Green Not Focused on Jones

ATHENS – In high school, A.J. Green had just one chance to face off against fellow phenom Julio Jones. It was at an All-America game after his senior season, but the dream matchup never came to fruition. Jones had a minor knee injury, and the two never went head-to-head on the field.

Saturday, however, the top two wide receiver recruits in the country last season will be on the same field, and both figure to play a significant role in their teams' offenses.

"It's going to be neat," Georgia wideout Tavarres King said. "We're going to keep the main thing the main thing … but it's going to be fun to watch those two go head to head."

Jones was the top-rated wide receiver coming out of high school last season, and he has burst onto the scene at Alabama by catching a touchdown in three of his first four games.
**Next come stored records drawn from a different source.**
Computed values

orthorhombic TiBaO3 (space group C2221, orthorhombic), Ba vacancy, Wyckoff site 8c, atomic coordinates 0.01, 0.33, 0.1 by DFT-HSE06 => transition level above valence band (+3/+2) 1.08 eV, transition level below conduction band (+3/+2) 2.52 eV, transition level above valence band (+2/-2) 1.19 eV, transition level below conduction band (+2/-2) 2.42 eV
rhombohedral GaGeTe (space group R-3m, rhombohedral), Ge vacancy by DFT-HSE06 => transition level above valence band (0/-1) 0.03 eV, transition level below conduction band (0/-1) 0.87 eV, transition level above valence band (-1/-2) 0.10 eV, transition level below conduction band (-1/-2) 0.80 eV
GeIrSe (space group P21), F on Se's site, site 2a at 0.34 0.26 0.94 by r2SCAN with HSE06 band edges => transition level above valence band (+1/0) 0.55 eV, transition level below conduction band (+1/0) 0.80 eV, transition level above valence band (0/-1) 0.66 eV, transition level below conduction band (0/-1) 0.69 eV
orthorhombic HfO2 (space group Pca21, orthorhombic), Mg-H pair (Mg_Hf–H_i) by DFT-HSE06 (remark: the host may rearrange around Mg_Hf–H_i(+2); a lower state of Mg_Hf–H_i(+2) may be missing; the host may rearrange around Mg_Hf–H_i(+1)) => transition level above valence band (+2/+1) 0.50 eV, transition level below conduction band (+2/+1) 5.58 eV
2H-MoS2 (space group P63/mmc, hexagonal), C-Ta pair (C_S–Ta_Mo) by DFT-r2SCAN => transition level above valence band (-1/-2) 0.89 eV
hexagonal antiperovskite Ba3SbN (space group P63/mmc), Sb on N's site by DFT-HSE06 => transition level above valence band (+2/0) 0.79 eV, transition level below conduction band (+2/0) 0.64 eV
cubic ZrBaO3 (space group Pm-3m, cubic), Ba vacancy by r2SCAN with HSE06 band edges => transition level above valence band (+2/+1) 0.13 eV, transition level below conduction band (+2/+1) 4.55 eV, transition level above valence band (-1/-2) 0.51 eV, transition level below conduction band (-1/-2) 4.17 eV
monoclinic BeAs2 (space group C2/c, monoclinic), As vacancy, reduced coordinates (0, 0.07, 0.25), position 4e by r2SCAN with HSE06 band edges (remark: further charges may be stable) => transition level above valence band (+1/0) 0.54 eV, transition level below conduction band (+1/0) 0.47 eV
LaSbO4 (space group P21/c), Eu on La's site by r2SCAN with HSE06 band edges => transition level above valence band (+1/0) 0.86 eV, transition level below conduction band (+1/0) 4.10 eV, transition level above valence band (0/-1) 3.53 eV, transition level below conduction band (0/-1) 1.43 eV
orthorhombic LaPS (space group Pnma, orthorhombic), Cl on the S site, Wyckoff site 4c, atomic coordinates 0.01, 0.25, 0.31 by DD-RSH-CAM => transition level above valence band (+1/0) 0.74 eV, transition level below conduction band (+1/0) 0.02 eV
orthorhombic GaY3S6 (space group Cmc21, orthorhombic), Ga-on-S antisite, at (0, 0.46, 0.77), Wyckoff 4a by DD-RSH-CAM (remark: further charges may be stable) => transition level above valence band (0/-1) 2.58 eV, transition level below conduction band (0/-1) 0.96 eV, transition level above valence band (-1/-2) 3.05 eV, transition level below conduction band (-1/-2) 0.49 eV, transition level above valence band (-2/-3) 3.45 eV, transition level below conduction band (-2/-3) 0.09 eV
orthorhombic CaGaO4B (space group Ccc2, orthorhombic), Li on the Ca site by r2SCAN with HSE06 band edges => transition level above valence band (0/-1) 2.01 eV, transition level below conduction band (0/-1) 3.84 eV
tetragonal BeCd4Se5 (space group I-4, tetragonal), Be interstitial by DFT-HSE06 (remark: further charges may be stable) => transition level above valence band (+2/+1) 1.89 eV, transition level below conduction band (+2/+1) 0.08 eV, transition level above valence band (+1/0) 1.95 eV, transition level below conduction band (+1/0) 0.02 eV
Dy2OS2 (space group P21/c), O vacancy by DD-RSH-CAM (remark: further charges may be stable; 4f levels left out) => transition level above valence band (+2/+1) 2.06 eV, transition level below conduction band (+2/+1) 1.90 eV, transition level above valence band (+1/0) 2.83 eV, transition level below conduction band (+1/0) 1.13 eV
diamond-cubic Ge (space group Fd-3m, cubic), B-H pair (B_Ge–H_i) by DFT-r2SCAN (remark: at or just beyond a band edge in HSE06) => transition level above valence band (0/-2) 0.58 eV
alpha-La2S3, Hf on the La site, Wyckoff site 4c, atomic coordinates 0.26, 0.25, 0.96 by DFT-HSE06 => transition level above valence band (+1/0) 1.71 eV, transition level below conduction band (+1/0) 0.02 eV
cotunnite-type CaH2 (space group Pnma), Mg on Ca's site by r2SCAN with HSE06 band edges => transition level above valence band (+2/0) 1.05 eV, transition level below conduction band (+2/0) 3.01 eV
monoclinic In2CaF8 (space group C2/m, monoclinic), O on the F site, crystallographic position 8j, x/a = 0.14, y/b = 0.19, z/c = 0.32 by r2SCAN with HSE06 band edges (remark: further charges may be stable) => transition level above valence band (+3/+2) 1.06 eV, transition level below conduction band (+3/+2) 5.84 eV, transition level above valence band (+2/+1) 1.41 eV, transition level below conduction band (+2/+1) 5.49 eV, transition level above valence band (+1/0) 1.92 eV, transition level below conduction band (+1/0) 4.98 eV
CdAl4As4Se (space group R3m), Co on Al's site, site 3a at 0 0 0.4 by r2SCAN with HSE06 band edges => transition level above valence band (+1/0) 0.32 eV, transition level below conduction band (+1/0) 1.92 eV, transition level above valence band (0/-1) 0.78 eV, transition level below conduction band (0/-1) 1.46 eV
tetragonal ordered Mg0.5Hg0.5SnP2 (space group I-4, tetragonal), Sn vacancy, Wyckoff position 2d (0, 0.5, 0.75) by r2SCAN+rVV10 with HSE06 band edges => transition level above valence band (+2/+1) 0.26 eV, transition level below conduction band (+2/+1) 1.09 eV, transition level above valence band (+1/0) 0.31 eV, transition level below conduction band (+1/0) 1.04 eV
Mg2OSe (space group Pmmn), F on Se's site by r2SCAN with HSE06 band edges => transition level above valence band (+1/0) 3.00 eV, transition level below conduction band (+1/0) 0.57 eV, transition level above valence band (0/-1) 3.16 eV, transition level below conduction band (0/-1) 0.41 eV
luzonite-type In0.25Ga0.75P, P interstitial by r2SCAN with HSE06 band edges => transition level above valence band (+3/+1) 0.14 eV, transition level below conduction band (+3/+1) 1.91 eV, transition level above valence band (+1/0) 0.63 eV, transition level below conduction band (+1/0) 1.42 eV, transition level above valence band (0/-1) 1.36 eV, transition level below conduction band (0/-1) 0.69 eV
MgZn4S5 (space group P3m1), Zn vacancy, site 1b at 1/3 2/3 0.7 by r2SCAN with HSE06 band edges => transition level above valence band (-1/-2) 1.43 eV, transition level below conduction band (-1/-2) 2.02 eV
tetragonal Sc2TeO6 (space group P42/mnm, tetragonal), O vacancy, Wyckoff position 4f (0.29, 0.29, 0) by DFT-HSE06 (remark: further charges may be stable) => transition level above valence band (+2/0) 1.87 eV, transition level below conduction band (+2/0) 2.47 eV
bixbyite Y2O3, Ca-Hf pair (Ca_Y–Hf_Y) by PBE0 (remark: at or just beyond a band edge in HSE06) => transition level above valence band (-1/-2) 6.16 eV, transition level below conduction band (-1/-2) 0.22 eV
monoclinic ZnGaInO4 (space group P2/m, monoclinic), N-vacancy pair (N_O–V_Zn), ordered alloy by PBE0 (remark: the host may rearrange around N_O–v_Zn(+1); N_O–v_Zn can rearrange into a lower defect) => transition level above valence band (+1/-2) 2.62 eV
beta-Ga2O3, Li-Zn pair (Li_Ga–Zn_Ga) by DFT-HSE06 (remark: the host may rearrange around Li_Ga–Zn_Ga(+1)) => transition level above valence band (+1/0) 1.11 eV, transition level below conduction band (+1/0) 3.08 eV
tetragonal PtSm2BaO5 (space group P4/mbm, tetragonal), K on the Ba site by DFT-HSE06 (remark: further charges may be stable; 4f levels left out) => transition level above valence band (0/-1) 0.40 eV, transition level below conduction band (0/-1) 3.49 eV
zinc-blende SiGe (space group F-43m), P on Si's site next to a vacancy of Si, an ordered alloy by DFT-HSE06 (remark: P_Si–v_Si(+1) can rearrange into a lower defect; P_Si–v_Si can rearrange into a lower defect) => transition level above valence band (+1/0) 0.06 eV, transition level below conduction band (+1/0) 1.03 eV
tetragonal In2Ba3O6 (space group I4/mmm, tetragonal), In interstitial by r2SCAN with HSE06 band edges (remark: further charges may be stable) => transition level above valence band (+3/+2) 2.00 eV, transition level below conduction band (+3/+2) 0.09 eV, transition level above valence band (+2/+1) 2.05 eV, transition level below conduction band (+2/+1) 0.04 eV, transition level above valence band (+1/0) 2.09 eV, transition level below conduction band (+1/0) 0.01 eV
quartz-type GeO2, oxygen divacancy (V_O–V_O) by DFT-r2SCAN (remark: v_O–v_O(+2) may not be converged) => transition level above valence band (+2/0) 1.85 eV
two-layer pseudowollastonite (CaSiO3), C on the O site, crystallographic site 8f, atomic coordinates (0.11, 0.31, 0.75) by DFT-HSE06 (remark: further charges may be stable) => transition level above valence band (+4/+2) 0.79 eV, transition level below conduction band (+4/+2) 5.75 eV, transition level above valence band (+2/+1) 1.88 eV, transition level below conduction band (+2/+1) 4.66 eV, transition level above valence band (+1/0) 3.03 eV, transition level below conduction band (+1/0) 3.51 eV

It took just two weeks before Green cracked Georgia's starting lineup. He has grabbed two touchdowns so far this year, and he had a breakout game last week, catching eight passes for 159 yards.

"They're both really dynamic receivers," Georgia cornerback Asher Allen said. "They're young, but you wouldn't know it from watching the film."

Coming out of high school, Green said, the two earned some impressive comparisons. Jones, who is 6-foot-4 and 210 pounds, racked up 52 touchdowns in his high-school career and was compared by scouts to Terrell Owens.

It was just two weeks into fall camp at Georgia before Green had impressed his head coach so much that Mark Richt compared him to Randy Moss.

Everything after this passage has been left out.